● ABOUT THIS EXERCISE
According to the article on data driven enterprise applications with Apache Spark, approximately how many loans did the bank's portfolio contain in the project described?

Data driven enterprise applications with Apache Spark

Published in

NEW IT Engineering

10 min readFeb 22, 2018

Introduction

This article is going to talk about implementing a credit risk engine on an Apache Hadoop / Spark Stack from a technical perspective. The learnings and takeaways will apply for any corporate environment with a large ecosystem of relational data stores that need to be aggregated and metrics computed on that data.

If you are a technical architect, developer or project lead evaluating to introduce Spark SQL for ETL and batch workloads or you want to migrate traditional batch-processing (for example Spring Batch) as Spark jobs — this is for you.

After reading this you should take away:

the difficulties and challenges faced when introducing this technology stack in the team or organization for the first time
a few hands-on recommendations for implementing Spark-SQL-based business logic components

After some context in “Setting the scene”, we will go over 5 learnings that we have had in “Five Fallacies of the early days”, and then summarize 6 recommendations which are hopefully useful for anyone on a similar journey.

Setting the scene

The objective we’ve had in this project was to implement a batch-oriented on-premises application that computes credit risk scores, following the so called “Basel” standards. Financial Service institutes and banks in particular are subject to industry regulation. The regulators require banks to report credit risk exposure on a monthly basis and in addition they are obliged to stress test the portfolio, for example by assuming downgrades in country or corporate ratings or exerting any other stresses resulting in higher demands on capital allocation. Basel II/III capital adequacy rules for banking institutions and the measurement techniques called “Standardized Approach” and “Advanced Internal Rating Based Approach” (IRB) are some key terms in this context.

What this means at the end of the day: for every loan in the bank’s portfolio — in our case about 4 Million loans — credit risk scores are computed again and again, using different approaches and parametrizations. That is why banks implement and maintain sophisticated systems for handling this task, and that is where our team stepped in to help do exactly this.

Strong functional architecture guidelines

At the beginning of our journey was a semi-formal functional specification written by a business consulting team. It basically translates the Basel legal and regulatory requirements into modular steps and processes. An individual step has input and output parameters and at first glance looks like a method or function. Heaven and bliss, we thought, let’s start programming! But wait — here is the catch. From whatever input parameters are passed into a particular step, the business logic inside the step can still “navigate” to any other point in the data model and even fetch additional data. In other words: by looking at the input parameters specified you cannot infer the data actually consumed by the step.

● INPUT DATA

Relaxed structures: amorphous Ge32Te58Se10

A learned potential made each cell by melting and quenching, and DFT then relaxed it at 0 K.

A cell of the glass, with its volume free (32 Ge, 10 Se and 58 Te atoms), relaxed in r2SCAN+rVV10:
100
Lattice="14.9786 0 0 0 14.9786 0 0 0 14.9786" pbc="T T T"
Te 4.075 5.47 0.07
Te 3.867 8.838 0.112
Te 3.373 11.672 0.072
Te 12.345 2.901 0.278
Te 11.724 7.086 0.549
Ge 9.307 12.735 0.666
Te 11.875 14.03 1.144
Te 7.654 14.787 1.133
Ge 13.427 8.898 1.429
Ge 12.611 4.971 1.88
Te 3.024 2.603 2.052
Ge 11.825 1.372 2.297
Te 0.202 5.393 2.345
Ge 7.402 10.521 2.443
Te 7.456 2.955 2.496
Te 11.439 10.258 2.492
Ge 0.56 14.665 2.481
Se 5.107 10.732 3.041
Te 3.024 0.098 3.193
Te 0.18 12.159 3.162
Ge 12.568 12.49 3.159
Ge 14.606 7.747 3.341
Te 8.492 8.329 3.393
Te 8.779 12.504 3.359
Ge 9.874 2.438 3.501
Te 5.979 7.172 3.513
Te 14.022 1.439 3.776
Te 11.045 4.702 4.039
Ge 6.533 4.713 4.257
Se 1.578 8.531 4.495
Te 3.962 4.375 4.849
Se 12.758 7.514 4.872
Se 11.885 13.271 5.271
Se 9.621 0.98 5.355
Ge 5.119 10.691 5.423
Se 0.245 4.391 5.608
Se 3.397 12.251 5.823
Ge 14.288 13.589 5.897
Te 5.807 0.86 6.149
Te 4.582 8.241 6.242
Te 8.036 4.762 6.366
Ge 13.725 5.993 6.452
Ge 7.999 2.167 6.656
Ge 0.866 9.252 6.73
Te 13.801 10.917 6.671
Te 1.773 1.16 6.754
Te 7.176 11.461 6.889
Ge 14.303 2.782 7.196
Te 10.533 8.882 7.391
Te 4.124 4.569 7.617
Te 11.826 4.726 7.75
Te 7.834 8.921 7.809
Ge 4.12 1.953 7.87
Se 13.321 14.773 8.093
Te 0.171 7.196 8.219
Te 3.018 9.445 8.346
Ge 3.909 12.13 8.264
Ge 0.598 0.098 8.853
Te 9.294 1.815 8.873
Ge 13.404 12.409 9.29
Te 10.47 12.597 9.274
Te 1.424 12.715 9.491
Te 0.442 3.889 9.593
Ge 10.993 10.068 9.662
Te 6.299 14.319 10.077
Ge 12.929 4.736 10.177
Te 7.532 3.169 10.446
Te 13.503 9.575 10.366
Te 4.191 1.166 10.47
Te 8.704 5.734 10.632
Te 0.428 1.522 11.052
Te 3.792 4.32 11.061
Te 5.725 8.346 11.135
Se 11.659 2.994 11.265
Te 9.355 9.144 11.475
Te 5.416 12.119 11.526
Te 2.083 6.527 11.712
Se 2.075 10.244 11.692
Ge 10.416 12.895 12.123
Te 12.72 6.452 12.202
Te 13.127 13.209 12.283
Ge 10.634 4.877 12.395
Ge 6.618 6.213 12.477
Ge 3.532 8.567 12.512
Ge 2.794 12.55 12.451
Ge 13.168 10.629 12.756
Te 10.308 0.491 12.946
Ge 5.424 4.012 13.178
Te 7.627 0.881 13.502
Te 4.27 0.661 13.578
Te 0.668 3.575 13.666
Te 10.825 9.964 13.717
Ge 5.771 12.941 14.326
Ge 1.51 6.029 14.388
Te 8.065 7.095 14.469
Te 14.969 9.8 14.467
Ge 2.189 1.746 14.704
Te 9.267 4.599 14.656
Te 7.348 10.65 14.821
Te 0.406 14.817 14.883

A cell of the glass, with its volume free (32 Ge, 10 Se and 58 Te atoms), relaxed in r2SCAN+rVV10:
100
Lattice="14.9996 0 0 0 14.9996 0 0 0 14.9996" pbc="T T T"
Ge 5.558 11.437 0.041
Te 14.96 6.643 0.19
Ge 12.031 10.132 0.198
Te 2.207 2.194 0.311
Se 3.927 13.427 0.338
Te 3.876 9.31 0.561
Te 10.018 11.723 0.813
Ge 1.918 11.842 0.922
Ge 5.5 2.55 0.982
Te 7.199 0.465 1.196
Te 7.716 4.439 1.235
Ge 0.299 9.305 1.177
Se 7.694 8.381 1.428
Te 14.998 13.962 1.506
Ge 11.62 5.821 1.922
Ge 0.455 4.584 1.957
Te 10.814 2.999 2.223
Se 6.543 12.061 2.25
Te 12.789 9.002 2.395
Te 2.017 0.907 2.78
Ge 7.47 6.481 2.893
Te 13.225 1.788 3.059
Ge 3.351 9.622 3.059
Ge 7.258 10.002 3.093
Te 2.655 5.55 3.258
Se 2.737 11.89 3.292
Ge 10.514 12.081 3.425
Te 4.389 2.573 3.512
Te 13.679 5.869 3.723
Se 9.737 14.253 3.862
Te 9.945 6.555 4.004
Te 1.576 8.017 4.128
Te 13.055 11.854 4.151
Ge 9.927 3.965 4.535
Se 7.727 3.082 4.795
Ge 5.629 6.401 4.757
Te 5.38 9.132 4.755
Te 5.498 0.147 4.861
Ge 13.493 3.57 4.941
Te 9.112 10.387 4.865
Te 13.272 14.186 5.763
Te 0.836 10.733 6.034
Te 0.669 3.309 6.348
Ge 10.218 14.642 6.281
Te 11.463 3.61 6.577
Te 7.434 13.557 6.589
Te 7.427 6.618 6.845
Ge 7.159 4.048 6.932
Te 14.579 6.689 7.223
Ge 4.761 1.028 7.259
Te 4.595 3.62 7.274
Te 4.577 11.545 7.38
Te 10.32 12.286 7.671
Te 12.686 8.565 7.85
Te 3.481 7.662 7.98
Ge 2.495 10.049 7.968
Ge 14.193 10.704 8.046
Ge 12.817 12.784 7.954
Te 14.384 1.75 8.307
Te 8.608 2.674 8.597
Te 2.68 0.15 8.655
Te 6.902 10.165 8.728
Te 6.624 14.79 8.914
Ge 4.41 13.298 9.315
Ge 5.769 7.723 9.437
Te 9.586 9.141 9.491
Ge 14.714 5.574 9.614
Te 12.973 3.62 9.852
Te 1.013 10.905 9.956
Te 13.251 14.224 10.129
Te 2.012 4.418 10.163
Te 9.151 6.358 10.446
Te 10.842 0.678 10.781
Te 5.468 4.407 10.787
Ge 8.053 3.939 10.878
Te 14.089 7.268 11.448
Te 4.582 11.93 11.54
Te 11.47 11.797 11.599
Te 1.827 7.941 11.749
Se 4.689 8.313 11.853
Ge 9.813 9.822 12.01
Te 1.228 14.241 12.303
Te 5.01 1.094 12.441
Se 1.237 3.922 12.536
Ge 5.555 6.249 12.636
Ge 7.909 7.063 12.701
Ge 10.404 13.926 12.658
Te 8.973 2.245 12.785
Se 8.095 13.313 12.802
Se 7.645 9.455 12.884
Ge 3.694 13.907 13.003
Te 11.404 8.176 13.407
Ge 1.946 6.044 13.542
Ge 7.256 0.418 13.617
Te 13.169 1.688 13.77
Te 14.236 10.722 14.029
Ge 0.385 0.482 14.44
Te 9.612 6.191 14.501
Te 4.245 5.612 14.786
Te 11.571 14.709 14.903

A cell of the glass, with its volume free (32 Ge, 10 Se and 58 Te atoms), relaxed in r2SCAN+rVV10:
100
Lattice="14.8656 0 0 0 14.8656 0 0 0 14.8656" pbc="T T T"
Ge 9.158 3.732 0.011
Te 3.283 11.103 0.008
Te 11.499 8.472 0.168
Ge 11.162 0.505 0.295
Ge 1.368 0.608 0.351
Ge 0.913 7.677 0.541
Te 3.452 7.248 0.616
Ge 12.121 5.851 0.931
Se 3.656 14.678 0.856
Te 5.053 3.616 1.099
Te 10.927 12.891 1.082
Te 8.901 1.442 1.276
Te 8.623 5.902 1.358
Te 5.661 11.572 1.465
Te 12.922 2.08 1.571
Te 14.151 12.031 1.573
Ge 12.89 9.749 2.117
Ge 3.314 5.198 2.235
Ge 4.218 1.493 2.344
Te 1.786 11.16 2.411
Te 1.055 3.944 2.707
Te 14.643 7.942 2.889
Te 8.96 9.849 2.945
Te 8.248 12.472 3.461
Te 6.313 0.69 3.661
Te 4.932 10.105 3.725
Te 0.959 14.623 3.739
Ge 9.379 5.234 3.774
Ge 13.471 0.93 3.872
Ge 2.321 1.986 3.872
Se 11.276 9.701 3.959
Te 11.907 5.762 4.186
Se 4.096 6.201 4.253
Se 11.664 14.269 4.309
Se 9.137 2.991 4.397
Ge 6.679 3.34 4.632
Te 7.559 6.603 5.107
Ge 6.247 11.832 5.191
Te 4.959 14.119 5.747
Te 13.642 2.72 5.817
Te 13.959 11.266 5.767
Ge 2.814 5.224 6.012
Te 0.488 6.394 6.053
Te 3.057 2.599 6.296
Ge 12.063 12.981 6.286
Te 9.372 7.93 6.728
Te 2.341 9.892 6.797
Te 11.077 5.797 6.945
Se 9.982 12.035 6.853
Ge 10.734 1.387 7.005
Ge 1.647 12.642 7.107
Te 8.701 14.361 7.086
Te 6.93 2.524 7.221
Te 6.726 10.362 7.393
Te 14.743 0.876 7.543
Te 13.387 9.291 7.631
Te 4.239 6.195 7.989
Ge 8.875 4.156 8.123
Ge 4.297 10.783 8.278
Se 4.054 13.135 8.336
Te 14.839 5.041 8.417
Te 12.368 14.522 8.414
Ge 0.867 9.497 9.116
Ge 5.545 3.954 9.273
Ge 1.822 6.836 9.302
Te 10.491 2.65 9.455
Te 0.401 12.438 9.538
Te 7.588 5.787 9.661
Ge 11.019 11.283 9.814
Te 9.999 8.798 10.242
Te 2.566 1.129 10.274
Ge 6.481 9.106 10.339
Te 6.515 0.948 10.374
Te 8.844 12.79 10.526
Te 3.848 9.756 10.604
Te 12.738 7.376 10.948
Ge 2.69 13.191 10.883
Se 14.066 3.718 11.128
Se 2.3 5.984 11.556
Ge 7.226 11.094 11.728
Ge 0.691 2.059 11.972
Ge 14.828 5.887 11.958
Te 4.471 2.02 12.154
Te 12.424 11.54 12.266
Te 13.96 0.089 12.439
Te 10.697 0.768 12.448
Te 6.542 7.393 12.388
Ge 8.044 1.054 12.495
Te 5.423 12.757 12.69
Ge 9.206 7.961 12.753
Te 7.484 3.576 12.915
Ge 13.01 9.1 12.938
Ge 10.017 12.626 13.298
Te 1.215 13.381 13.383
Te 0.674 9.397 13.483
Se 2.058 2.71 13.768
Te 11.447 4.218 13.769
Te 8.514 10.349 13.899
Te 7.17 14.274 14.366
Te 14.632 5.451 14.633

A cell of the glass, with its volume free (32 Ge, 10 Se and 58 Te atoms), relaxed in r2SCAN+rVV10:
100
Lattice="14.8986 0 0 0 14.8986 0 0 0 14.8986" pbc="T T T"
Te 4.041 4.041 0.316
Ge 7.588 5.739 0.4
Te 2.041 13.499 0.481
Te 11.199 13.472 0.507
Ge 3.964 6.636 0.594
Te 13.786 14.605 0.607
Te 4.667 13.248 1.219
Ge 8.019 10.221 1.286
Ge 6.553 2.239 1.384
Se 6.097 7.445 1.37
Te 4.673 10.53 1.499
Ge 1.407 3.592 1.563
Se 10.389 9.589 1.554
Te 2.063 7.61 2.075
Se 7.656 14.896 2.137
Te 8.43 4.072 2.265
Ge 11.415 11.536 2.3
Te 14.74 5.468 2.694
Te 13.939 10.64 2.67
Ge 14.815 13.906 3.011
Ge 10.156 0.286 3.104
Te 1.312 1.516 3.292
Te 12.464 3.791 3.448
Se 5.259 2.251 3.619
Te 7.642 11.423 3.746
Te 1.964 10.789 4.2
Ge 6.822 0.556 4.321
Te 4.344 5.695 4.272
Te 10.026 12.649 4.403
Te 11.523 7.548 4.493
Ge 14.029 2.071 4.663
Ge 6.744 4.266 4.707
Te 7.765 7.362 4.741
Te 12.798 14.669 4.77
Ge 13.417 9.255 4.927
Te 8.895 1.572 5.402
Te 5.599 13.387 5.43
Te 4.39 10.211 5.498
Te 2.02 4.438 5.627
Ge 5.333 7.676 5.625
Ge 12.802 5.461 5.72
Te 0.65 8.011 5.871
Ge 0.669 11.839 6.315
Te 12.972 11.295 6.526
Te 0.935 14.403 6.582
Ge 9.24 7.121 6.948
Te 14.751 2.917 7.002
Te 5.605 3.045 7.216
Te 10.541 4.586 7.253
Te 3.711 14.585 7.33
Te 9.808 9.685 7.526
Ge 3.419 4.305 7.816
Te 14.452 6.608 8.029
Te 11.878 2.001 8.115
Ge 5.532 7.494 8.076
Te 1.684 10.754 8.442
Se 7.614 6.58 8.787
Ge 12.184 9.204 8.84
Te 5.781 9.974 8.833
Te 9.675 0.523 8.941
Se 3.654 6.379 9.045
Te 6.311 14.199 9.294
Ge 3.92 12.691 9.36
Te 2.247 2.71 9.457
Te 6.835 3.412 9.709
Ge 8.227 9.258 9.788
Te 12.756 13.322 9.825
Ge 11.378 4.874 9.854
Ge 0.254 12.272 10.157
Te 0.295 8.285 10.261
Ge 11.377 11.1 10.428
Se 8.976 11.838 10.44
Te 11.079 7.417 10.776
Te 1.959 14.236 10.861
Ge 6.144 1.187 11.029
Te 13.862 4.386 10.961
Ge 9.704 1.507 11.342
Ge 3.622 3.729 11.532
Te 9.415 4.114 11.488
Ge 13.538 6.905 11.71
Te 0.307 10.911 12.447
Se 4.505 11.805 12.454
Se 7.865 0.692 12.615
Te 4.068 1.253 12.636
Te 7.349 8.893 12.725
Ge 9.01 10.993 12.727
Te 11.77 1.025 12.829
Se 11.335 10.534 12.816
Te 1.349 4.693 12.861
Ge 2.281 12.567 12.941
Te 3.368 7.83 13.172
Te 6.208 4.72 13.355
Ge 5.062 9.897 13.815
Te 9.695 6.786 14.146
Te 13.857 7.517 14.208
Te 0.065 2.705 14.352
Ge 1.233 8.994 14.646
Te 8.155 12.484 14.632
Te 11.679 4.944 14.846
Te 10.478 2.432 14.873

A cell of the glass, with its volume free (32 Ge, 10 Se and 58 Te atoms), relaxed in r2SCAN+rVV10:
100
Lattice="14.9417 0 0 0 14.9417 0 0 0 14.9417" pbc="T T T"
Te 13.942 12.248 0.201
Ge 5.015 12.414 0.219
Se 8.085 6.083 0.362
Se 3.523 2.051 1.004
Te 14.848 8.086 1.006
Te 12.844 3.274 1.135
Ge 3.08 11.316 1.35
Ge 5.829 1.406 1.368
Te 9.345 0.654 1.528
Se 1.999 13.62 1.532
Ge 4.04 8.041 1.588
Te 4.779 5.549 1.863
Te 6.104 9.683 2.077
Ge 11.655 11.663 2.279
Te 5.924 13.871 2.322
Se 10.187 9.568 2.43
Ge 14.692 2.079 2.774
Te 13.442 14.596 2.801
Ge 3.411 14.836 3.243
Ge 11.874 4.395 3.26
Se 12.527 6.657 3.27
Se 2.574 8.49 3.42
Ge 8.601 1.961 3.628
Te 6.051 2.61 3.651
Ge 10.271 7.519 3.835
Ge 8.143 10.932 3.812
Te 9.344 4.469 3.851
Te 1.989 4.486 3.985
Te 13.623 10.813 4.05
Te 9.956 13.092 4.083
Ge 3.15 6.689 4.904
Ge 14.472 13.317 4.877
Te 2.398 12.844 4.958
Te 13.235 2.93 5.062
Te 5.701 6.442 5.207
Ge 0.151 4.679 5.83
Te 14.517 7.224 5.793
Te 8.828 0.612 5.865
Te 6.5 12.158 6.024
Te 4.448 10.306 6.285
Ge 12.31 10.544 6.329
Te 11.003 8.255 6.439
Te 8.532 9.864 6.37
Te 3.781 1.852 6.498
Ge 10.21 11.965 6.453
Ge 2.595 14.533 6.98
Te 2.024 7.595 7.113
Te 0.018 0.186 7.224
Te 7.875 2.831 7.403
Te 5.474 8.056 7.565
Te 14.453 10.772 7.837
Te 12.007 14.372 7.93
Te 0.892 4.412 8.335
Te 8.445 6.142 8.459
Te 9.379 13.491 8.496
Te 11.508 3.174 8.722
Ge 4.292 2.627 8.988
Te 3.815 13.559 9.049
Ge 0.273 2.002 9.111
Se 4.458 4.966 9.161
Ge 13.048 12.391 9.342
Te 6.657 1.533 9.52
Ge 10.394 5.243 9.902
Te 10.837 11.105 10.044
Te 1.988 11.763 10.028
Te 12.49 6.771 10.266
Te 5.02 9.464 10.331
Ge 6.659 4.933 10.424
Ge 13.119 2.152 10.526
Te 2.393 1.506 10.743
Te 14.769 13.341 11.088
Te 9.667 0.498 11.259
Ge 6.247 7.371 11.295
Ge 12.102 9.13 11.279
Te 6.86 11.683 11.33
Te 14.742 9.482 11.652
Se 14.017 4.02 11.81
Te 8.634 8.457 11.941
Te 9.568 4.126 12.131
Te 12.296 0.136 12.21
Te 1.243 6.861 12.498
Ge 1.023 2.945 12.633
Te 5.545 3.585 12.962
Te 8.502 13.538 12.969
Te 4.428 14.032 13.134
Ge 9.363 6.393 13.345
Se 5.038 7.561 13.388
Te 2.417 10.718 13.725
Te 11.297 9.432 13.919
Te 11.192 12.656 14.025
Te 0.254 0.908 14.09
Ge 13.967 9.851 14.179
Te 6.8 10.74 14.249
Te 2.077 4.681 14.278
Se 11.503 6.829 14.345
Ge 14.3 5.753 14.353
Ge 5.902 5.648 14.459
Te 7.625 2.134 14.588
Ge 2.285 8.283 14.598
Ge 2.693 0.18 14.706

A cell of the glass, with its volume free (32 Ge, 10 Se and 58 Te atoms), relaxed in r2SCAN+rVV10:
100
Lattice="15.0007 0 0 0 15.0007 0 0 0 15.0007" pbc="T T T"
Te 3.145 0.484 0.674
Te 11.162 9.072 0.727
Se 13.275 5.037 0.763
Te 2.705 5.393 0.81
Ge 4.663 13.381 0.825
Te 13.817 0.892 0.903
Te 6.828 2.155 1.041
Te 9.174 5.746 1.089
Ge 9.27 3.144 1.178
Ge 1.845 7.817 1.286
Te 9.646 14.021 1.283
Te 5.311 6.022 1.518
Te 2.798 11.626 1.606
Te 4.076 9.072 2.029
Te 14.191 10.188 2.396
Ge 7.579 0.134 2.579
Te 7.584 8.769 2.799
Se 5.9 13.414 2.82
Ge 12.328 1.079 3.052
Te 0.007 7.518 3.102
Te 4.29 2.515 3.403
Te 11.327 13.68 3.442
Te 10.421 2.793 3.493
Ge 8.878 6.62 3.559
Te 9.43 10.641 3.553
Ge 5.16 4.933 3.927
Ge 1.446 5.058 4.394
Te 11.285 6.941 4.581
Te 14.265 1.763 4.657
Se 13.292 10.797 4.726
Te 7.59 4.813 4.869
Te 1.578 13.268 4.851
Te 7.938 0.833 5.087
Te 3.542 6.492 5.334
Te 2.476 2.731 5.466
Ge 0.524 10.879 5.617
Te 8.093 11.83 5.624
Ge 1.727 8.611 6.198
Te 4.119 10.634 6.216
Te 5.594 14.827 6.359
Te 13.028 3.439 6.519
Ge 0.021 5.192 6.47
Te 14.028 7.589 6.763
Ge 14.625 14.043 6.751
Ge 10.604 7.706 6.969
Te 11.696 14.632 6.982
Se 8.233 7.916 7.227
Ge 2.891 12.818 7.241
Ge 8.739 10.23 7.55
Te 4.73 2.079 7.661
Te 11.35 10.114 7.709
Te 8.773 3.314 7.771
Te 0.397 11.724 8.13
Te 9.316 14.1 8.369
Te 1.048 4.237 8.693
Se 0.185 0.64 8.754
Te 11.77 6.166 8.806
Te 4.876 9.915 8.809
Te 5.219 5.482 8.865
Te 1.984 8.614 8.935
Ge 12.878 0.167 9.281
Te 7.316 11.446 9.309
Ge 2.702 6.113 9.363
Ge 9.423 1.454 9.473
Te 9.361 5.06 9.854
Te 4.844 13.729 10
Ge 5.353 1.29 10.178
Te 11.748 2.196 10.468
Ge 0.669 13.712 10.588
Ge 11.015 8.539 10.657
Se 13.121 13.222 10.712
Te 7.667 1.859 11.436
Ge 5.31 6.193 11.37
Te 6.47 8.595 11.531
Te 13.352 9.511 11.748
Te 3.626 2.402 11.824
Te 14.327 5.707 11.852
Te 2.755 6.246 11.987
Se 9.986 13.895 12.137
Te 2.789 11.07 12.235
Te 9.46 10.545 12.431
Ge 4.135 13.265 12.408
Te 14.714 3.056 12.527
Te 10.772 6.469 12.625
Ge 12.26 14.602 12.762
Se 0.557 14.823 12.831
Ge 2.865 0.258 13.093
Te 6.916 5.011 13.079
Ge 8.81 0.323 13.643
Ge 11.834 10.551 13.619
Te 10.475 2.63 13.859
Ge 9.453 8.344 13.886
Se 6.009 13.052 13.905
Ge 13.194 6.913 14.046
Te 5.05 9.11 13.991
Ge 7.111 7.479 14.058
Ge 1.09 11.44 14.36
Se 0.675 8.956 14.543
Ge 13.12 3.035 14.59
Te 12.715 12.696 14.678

● YOUR RESPONSE
About 4 million loans.